Guitarist, orchestra delight BSO audience



Reviewed by Win Pusey

Special to The Ellsworth American

ORONO — Maestro Lucas Richman led the Bangor Symphony Orchestra into its 119th season and his fifth as its music director on Sunday at the Collins Center for the Arts.

It was an affectionate reunion between conductor, musicians and audience. Many loyal concertgoers were there to support, cheer and be entertained by this well-loved symphony. They weren’t disappointed.

As Richman described, the program was distinctly Spanish in flavor albeit some of the composers hailed from Europe. In fact, because of the many short movements played, it could have been called musical tapas.

The centerpiece of the afternoon, Joaquin Rodrigo’s “Concierto de Aranjuez” for guitar and orchestra, starred a stunning young soloist, Ana Vidovic, a Croatian by birth but a universal artist by nature. She has played this three-movement concerto since childhood and it was quite apparent in her intimate and impeccable style.

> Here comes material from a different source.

At the PBEsol on HSE06 geometries level, a defect pair of fluorine at the carbon position and a missing silicon atom in 4H-carborundum (4H polytype, charge -2, spin 1/2, on the hexagonal site of Si and the quasi-cubic site of C, about C1 symmetry) shows a net unpaired spin on all carbon atoms combined of 0.90 electrons, a net unpaired spin on all fluorine atoms combined of 0.01 electrons and a net unpaired spin on all silicon atoms combined of 0.08 electrons.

amorphous SiO2 with 4.1 OH per nm², reaction O-H* + Ru(tmm)(CO)3 → O-Ru(CO)3(tmm·H)* (Ru(tmm)(CO)3 = tricarbonyl(trimethylenemethane)ruthenium) at a full inhibitor layer of trimethoxy(phenyl)silane (bound by SiPh(OMe)3 + H* → SiC8H11O2* + CH4O; 2.1 per nm²), 1.45 nm² cell, gas at 10 Pa by transition-state theory on HSE06-D3(BJ)//r2SCAN+rVV10 (remark: not checked against measurements; one patch of a glass that a learned potential made; the product can fall back, so it assumes a further step that takes 1 s; the slab has a lower form; with estimated vibrations) -> log10 of the net turnover frequency in s⁻¹ at 150 °C, neglecting competing reactions -18.0, log10 of the net turnover frequency in s⁻¹ at 250 °C, neglecting competing reactions -17.3, log10 of the net turnover frequency in s⁻¹ at 350 °C, neglecting competing reactions -16.8
bare (110) face of tungsten, reaction Ta(NtBu)(NMe2)3 → Ta(NMe2)3* + NtBu* (Ta(NtBu)(NMe2)3 = (tert-butylimido)tris(dimethylamido)tantalum), surface cell area 1.13 nm², p = 10 Pa by transition-state theory on rev-vdW-DF2//r2SCAN+rVV10 (remark: this method missed its lab check on sticking probabilities; crowded by its periodic images; with estimated vibrations) -> log10 of the net turnover frequency in s⁻¹ at 150 °C, neglecting competing reactions 3.8, log10 of the net turnover frequency in s⁻¹ at 250 °C, neglecting competing reactions 4.1, log10 of the net turnover frequency in s⁻¹ at 350 °C, neglecting competing reactions 4.0, log10 of the net turnover frequency in s⁻¹ at 450 °C, neglecting competing reactions 4.0
bare (0001) face of ruthenium, reaction AlMe2(OiPr) → AlMe(OiPr)* + Me* (AlMe2(OiPr) = isopropoxodimethylaluminium) at a full inhibitor layer of acetic acid (bound by AcOH → C2H3O2* + ½ H2; 7.6 per nm²), surface cell area 1.57 nm², p = 10 Pa by transition-state theory on optB88-vdW//r2SCAN+rVV10 (remark: not checked against measurements; from a constrained structure, not a true saddle; the final products' energy is unknown; with estimated vibrations) -> log10 of the net turnover frequency in s⁻¹ at 150 °C, neglecting competing reactions -44.5, log10 of the net turnover frequency in s⁻¹ at 250 °C, neglecting competing reactions -36.5, log10 of the net turnover frequency in s⁻¹ at 350 °C, neglecting competing reactions -31.0
amorphous HfO2 with 6.7 OH per nm², reaction [CHO2]* + HfCp(NMe2)3 → NMe2* + [CHO2]Hf(C5H5)(NMe2)2* (HfCp(NMe2)3 = (cyclopentadienyl)tris(dimethylamido)hafnium) at a full inhibitor layer of HCOOH (bound by HCOOH + OH* → CHO2* + H2O; 6.7 per nm²), less one molecule per cell,, 1.19 nm² cell, gas at 10 Pa by transition-state theory on r2SCAN+rVV10 (remark: not checked against measurements; from a constrained structure, not a true saddle; one patch of a glass that a learned potential made; the product can fall back, so it assumes a further step that takes 1 s; the top may be a constrained point on the way into the layer; with estimated vibrations) -> log10 of the net turnover frequency in s⁻¹ at 150 °C, neglecting competing reactions -5.6, log10 of the net turnover frequency in s⁻¹ at 250 °C, neglecting competing reactions -8.4, log10 of the net turnover frequency in s⁻¹ at 350 °C, neglecting competing reactions -10.3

The first simple chords were the spellbinders, followed by subtle triple/duple meters that simply sang “Spain.”

Vidovic then addessed the iconic Adagio, with its haunting whole tone auxiliary notes, giving it a lovely grace amid daunting riffs. Laura Estey, English horn, was particularly effective in that movement. The finale, Allegro gentille, was just that, more classical in form and virtuosic in design. Vidovic was magnificent and the orchestra took her lead throughout.

The wannabe Spaniards who, in the 19th century, were captivated by the Iberian culture included Emmanuel Chabrier and Georges Bizet from France and Nikolai Rimsky-Korsakov from Russia. They gobbled it up musically, Bizet, of course, giving us “Carmen” before he died at 37. Maestro Richman chose his “Carmen Suite No. 1” and gave it the works, each of the familiar five sections being better than the last. By the time the orchestra got to the Toreador theme, people were swaying in their seats.

Chabrier, it is said, wrote “Espana” to get people’s attention. It did. It would have made a good overture to the concert instead of de Falla’s “Three Cornered Hat,” which needed more work.

The final piece, Rimsky-Korsakov’s five-movement “Capriccio Espagnol,” which sounds like “Scheherazade” in Spanish, has every intention of putting springs in the audience seats. It did. The standing ovation recognized the Maestro, the music and the musicians, especially the brass and woodwind choirs and soloists, including Trond Saeverud, concertmaster, Jonathan Laperle, flute, Louie Hall, oboe, Kristen Finkbeiner and Glen Sargent, clarinet, Wren Saunders and Lynn Flagg, bassoon.

Richman himself was accorded the rare gesture of musicians’ feet stomping for his performance. Good start.